Argentina also has a long history of borrowing money and then not being able to pay it back. "Since 1980 foreign debt payments have been suspended five times (no country in the world has defaulted the same number of times) and Argentina today is the main debtor of the International Monetary Fund (IMF) with $44 billion outstanding," according to El Pais.
Another aspect of why the peso has lost so much of its value is that people don't trust that they have control over their money. In 2001-2002, the government enacted something called "el corralito", shutting Argentinians' access to their bank accounts for almost a year. When they could finally extract money again, they found that (a) their USD deposits had to be exchanged for pesos and (b) pesos had lost 2/3 of their value. The lesson the Argentines learned was that they couldn't trust banks or any other government-regulated financial services, because at any moment the government could just stop them from accessing their money.
7. What's the difference between devaluation and inflation?
Most Americans are somewhat familiar with the concept of inflation (at least in theory), but we're less familiar with devaluation. In the long run, inflation and devaluation have the same basic effects on the foreign exchange rate of the currency, but in the short term they look and feel very different.
The key difference is that USD is allowed to float according to market forces, while the ARS peso has an official exchange rate set by the government. For a pegged currency like the peso, there come times when suddenly the government changes the official value of the currency. This is what's called devaluation.

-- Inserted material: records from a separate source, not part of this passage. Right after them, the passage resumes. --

Relaxed structures: Pm-3m FeRh(100) on Fm-3m TiN(100)

5 cells of FeRh(100) on 5 of TiN(100), with [01-2] along [01-3]; the film is strained by +0.3% and +0.3% in the plane and −0.3% along its normal. The learned potential PET-MAD placed the film on the substrate, for up to three pairs of terminations. DFT then relaxed up to 6 Å on each side of the interface, with the rest of the substrate held and the rest of the film rigid, and the same atoms of each slab alone.

The interface (20 Fe, 30 N, 20 Rh and 30 Ti atoms), relaxed in r2SCAN+rVV10:
100
Lattice="2.9929 5.9858 0 -5.9858 2.9929 0 0 0 38.4" pbc="T T F"
N -5.984 2.993 7.668
N -2.991 2.993 7.668
N 0.001 2.993 7.668
N -2.991 5.985 7.668
N 0.001 5.985 7.668
Ti -1.496 1.494 7.85
Ti -4.489 4.487 7.85
Ti -1.496 4.487 7.85
Ti 1.497 4.487 7.85
Ti -1.496 7.48 7.85
N -1.497 1.495 9.831
N -4.49 4.488 9.831
N -1.497 4.488 9.831
N 1.496 4.488 9.831
N -1.497 7.481 9.831
Ti -2.995 2.991 9.851
Ti -0.002 2.991 9.851
Ti -2.995 5.984 9.851
Ti -0.002 5.984 9.851
Ti 2.991 5.984 9.851
Ti -1.499 1.496 11.931
Ti -4.492 4.489 11.931
Ti -1.499 4.489 11.931
Ti 1.494 4.489 11.931
Ti -1.499 7.482 11.931
N -2.993 2.992 11.961
N 0 2.992 11.961
N -2.993 5.984 11.961
N 0 5.985 11.961
N 2.992 5.984 11.961
N -1.499 1.498 14.032
N -4.491 4.488 14.048
N -1.499 4.486 14.048
N 1.495 4.488 14.049
N -1.497 7.481 14.047
Ti -3.001 2.995 14.073
Ti 0.007 2.997 14.075
Ti -2.989 5.987 14.069
Ti -0.007 5.984 14.065
Ti 2.987 5.976 14.067
Ti -1.482 1.491 16.159
N -2.999 2.992 16.185
N -0.004 2.995 16.192
Ti -4.504 4.503 16.176
Ti -1.51 4.48 16.171
Ti 1.499 4.485 16.17
N -2.999 5.981 16.194
N -0.001 5.984 16.161
N 2.991 5.986 16.174
Ti -1.504 7.477 16.161
N -1.505 1.504 18.209
Ti -2.996 2.999 18.217
Ti 0.035 2.996 18.239
Ti -0.022 6.004 18.197
Ti 2.972 5.955 18.223
N -4.53 4.476 18.323
N -1.494 4.461 18.299
N 1.483 4.523 18.348
Ti -2.974 5.965 18.295
N -1.479 7.485 18.307
Fe -1.614 4.066 20.291
Fe 1.203 5.356 20.35
Fe -1.17 7.412 20.287
Fe 0.394 1.315 20.371
Fe -3.244 5.962 20.768
Rh -1.739 1.481 21.871
Rh 0.559 3.329 21.935
Rh -3.555 3.796 21.94
Rh -2.902 8.148 22.006
Rh -1.045 5.692 22.067
Fe 0.338 1.25 23.406
Fe -1.481 3.57 23.407
Fe 1.004 5.413 23.427
Fe -3.241 5.976 23.39
Fe -0.816 7.781 23.438
Rh -1.736 1.509 24.936
Rh 0.65 3.31 24.915
Rh -3.543 3.903 24.927
Rh -1.134 5.686 24.942
Rh -2.926 8.093 24.929
Fe 0.357 1.207 26.418
Fe -1.439 3.601 26.418
Fe 0.955 5.397 26.418
Fe -3.235 5.995 26.418
Fe -0.84 7.791 26.418
Rh -1.738 1.506 27.905
Rh 0.656 3.302 27.905
Rh -3.534 3.9 27.905
Rh -1.14 5.696 27.905
Rh -2.936 8.091 27.905
Fe 0.357 1.207 29.393
Fe -1.439 3.601 29.393
Fe 0.955 5.397 29.393
Fe -3.235 5.995 29.393
Fe -0.84 7.791 29.393
Rh -1.738 1.506 30.88
Rh 0.656 3.302 30.88
Rh -3.534 3.9 30.88
Rh -1.14 5.696 30.88
Rh -2.936 8.091 30.88

The strained slab of Pm-3m FeRh(100) alone (20 Fe and 20 Rh atoms), relaxed in r2SCAN+rVV10:
40
Lattice="2.9929 5.9858 0 -5.9858 2.9929 0 0 0 24" pbc="T T F"
Fe -0.214 0.785 6.788
Fe 0.486 5.054 6.828
Fe -4.029 5.81 6.834
Fe -1.42 7.68 6.841
Fe -2.143 3.184 6.859
Rh -1.768 5.417 8.211
Rh -2.34 1.173 8.273
Rh -0.018 2.991 8.274
Rh -4.161 3.676 8.289
Rh -3.529 7.811 8.292
Fe -1.434 7.494 9.749
Fe -0.269 0.921 9.788
Fe -2.08 3.327 9.761
Fe 0.308 5.082 9.752
Fe -3.846 5.728 9.772
Rh -2.363 1.213 11.247
Rh 0.027 3.016 11.247
Rh -4.155 3.615 11.246
Rh -1.762 5.412 11.246
Rh -3.557 7.802 11.246
Fe -0.266 0.919 12.744
Fe -2.062 3.313 12.744
Fe 0.332 5.109 12.744
Fe -3.858 5.708 12.744
Fe -1.464 7.504 12.744
Rh -2.361 1.218 14.231
Rh 0.033 3.014 14.231
Rh -4.157 3.613 14.231
Rh -1.763 5.408 14.231
Rh -3.559 7.803 14.231
Fe -0.266 0.919 15.719
Fe -2.062 3.313 15.719
Fe 0.332 5.109 15.719
Fe -3.858 5.708 15.719
Fe -1.464 7.504 15.719
Rh -2.361 1.218 17.206
Rh 0.033 3.014 17.206
Rh -4.157 3.613 17.206
Rh -1.763 5.408 17.206
Rh -3.559 7.803 17.206

The interface (20 Fe, 30 N, 20 Rh and 30 Ti atoms), relaxed in r2SCAN+rVV10:
100
Lattice="2.9929 5.9858 0 -5.9858 2.9929 0 0 0 38.4" pbc="T T F"
N -5.984 2.993 7.531
N -2.991 2.993 7.531
N 0.001 2.993 7.531
N -2.991 5.985 7.531
N 0.001 5.985 7.531
Ti -1.496 1.494 7.713
Ti -4.489 4.487 7.713
Ti -1.496 4.487 7.713
Ti 1.497 4.487 7.713
Ti -1.496 7.48 7.713
N -1.497 1.495 9.694
Ti -2.995 2.991 9.714
Ti -0.002 2.991 9.714
N -4.49 4.488 9.694
N -1.497 4.488 9.694
N 1.496 4.488 9.694
Ti -2.995 5.984 9.714
Ti -0.002 5.984 9.714
Ti 2.991 5.984 9.714
N -1.497 7.481 9.694
Ti -1.499 1.496 11.794
N -2.993 2.992 11.824
N 0 2.992 11.824
Ti -4.492 4.489 11.794
Ti -1.499 4.489 11.794
Ti 1.494 4.489 11.794
N -2.993 5.984 11.824
N 0 5.985 11.824
N 2.992 5.984 11.824
Ti -1.499 7.482 11.794
Ti 0.001 0.007 13.934
N -1.498 1.499 13.914
Ti -2.992 2.99 13.933
Ti -0.006 2.995 13.932
N -4.492 4.489 13.915
N -1.5 4.487 13.915
N 1.492 4.491 13.896
Ti -2.998 5.978 13.935
Ti -0.003 5.986 13.934
N -1.496 7.481 13.899
Ti -1.494 1.49 16.006
Ti -4.491 4.491 16.023
Ti -1.503 4.499 16.008
Ti 1.513 4.475 16.023
N -0.003 5.987 16.045
Ti -1.522 7.495 16.025
N -0.001 0.006 16.086
N -2.995 2.994 16.065
N -0.004 2.992 16.066
N -2.996 5.981 16.09
N 1.469 4.507 18.038
Ti 0.003 5.986 18.097
N -1.48 7.47 18.061
N -1.504 1.484 18.173
Ti -5.964 3.006 18.176
Ti -2.991 2.956 18.162
Ti -0.012 3.029 18.166
N -4.492 4.491 18.179
N -1.491 4.505 18.178
Ti -3.021 5.974 18.181
Rh -1.695 1.017 20.294
Rh -1.227 4.99 20.298
Rh -2.934 7.491 20.402
Rh 0.717 2.666 20.487
Rh -3.623 3.347 20.499
Fe 0.941 4.84 21.7
Fe -0.847 7.154 21.713
Fe 0.291 0.609 21.829
Fe -1.453 3.005 21.784
Fe -3.202 5.408 21.835
Rh -1.769 0.917 23.293
Rh 0.645 2.72 23.338
Rh -3.55 3.291 23.34
Rh -1.133 5.098 23.295
Rh -2.949 7.497 23.318
Fe -1.453 3.008 24.785
Fe -5.649 3.609 24.782
Fe 0.945 4.811 24.784
Fe -3.241 5.399 24.781
Fe -0.858 7.19 24.783
Rh -1.752 0.913 26.284
Rh 0.642 2.709 26.284
Rh -3.548 3.307 26.284
Rh -1.153 5.103 26.284
Rh -2.949 7.497 26.284
Fe -1.453 3.008 27.772
Fe -5.643 3.606 27.772
Fe 0.942 4.804 27.772
Fe -3.248 5.402 27.772
Fe -0.854 7.198 27.772
Rh -1.752 0.913 29.259
Rh 0.642 2.709 29.259
Rh -3.548 3.307 29.259
Rh -1.153 5.103 29.259
Rh -2.949 7.497 29.259
Fe -1.453 3.008 30.747
Fe -5.643 3.606 30.747
Fe 0.942 4.804 30.747
Fe -3.248 5.402 30.747
Fe -0.854 7.198 30.747

The strained slab of Pm-3m FeRh(100) alone (20 Fe and 20 Rh atoms), relaxed in r2SCAN+rVV10:
40
Lattice="2.9929 5.9858 0 -5.9858 2.9929 0 0 0 24" pbc="T T F"
Rh -1.759 0.938 6.906
Rh 0.635 2.734 6.906
Rh -3.555 3.332 6.906
Rh -1.161 5.128 6.906
Rh -2.957 7.522 6.906
Fe -1.46 3.033 8.199
Fe -5.65 3.632 8.199
Fe 0.934 4.829 8.199
Fe -3.256 5.427 8.199
Fe -0.862 7.223 8.199
Rh -1.76 0.938 9.78
Rh 0.635 2.734 9.78
Rh -3.555 3.332 9.78
Rh -1.161 5.128 9.78
Rh -2.957 7.522 9.78
Fe -1.46 3.033 11.231
Fe -5.65 3.632 11.231
Fe 0.934 4.829 11.231
Fe -3.256 5.427 11.231
Fe -0.862 7.223 11.231
Rh -1.76 0.938 12.744
Rh 0.635 2.734 12.744
Rh -3.555 3.332 12.744
Rh -1.161 5.128 12.744
Rh -2.957 7.522 12.744
Fe -1.46 3.033 14.231
Fe -5.65 3.631 14.231
Fe 0.934 4.829 14.231
Fe -3.256 5.427 14.231
Fe -0.862 7.223 14.231
Rh -1.76 0.938 15.719
Rh 0.635 2.734 15.719
Rh -3.555 3.332 15.719
Rh -1.161 5.128 15.719
Rh -2.957 7.522 15.719
Fe -1.46 3.033 17.206
Fe -5.65 3.631 17.206
Fe 0.934 4.829 17.206
Fe -3.256 5.427 17.206
Fe -0.862 7.223 17.206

For example in Aug 2019, the peso (ARS) plummeted from 45 ARS = 1 USD to 60 ARS = 1 peso:
Here's the inverse of the above graph for the past 5 years. Notice that the curve to the left of Aug 2019 is quite bumpy, while the curve to right is smooth. This is because the government that was in power from 2015-2019 let the value of the peso float according to the market, and then in 2019 the government fixed the price again.
Devaluation can only occur in a currency with a fixed exchange rate system rather than by market forces. Americans aren't familiar with this because the value of USD is set by the market, and because USD is the reserve currency of the world and thus the value to which most people compare their currencies.
Currencies whose value is not fixed by governments can also lose their value, but it happens in a smoother fashion as a result of market forces. This is called depreciation (as contrasted to devaluation).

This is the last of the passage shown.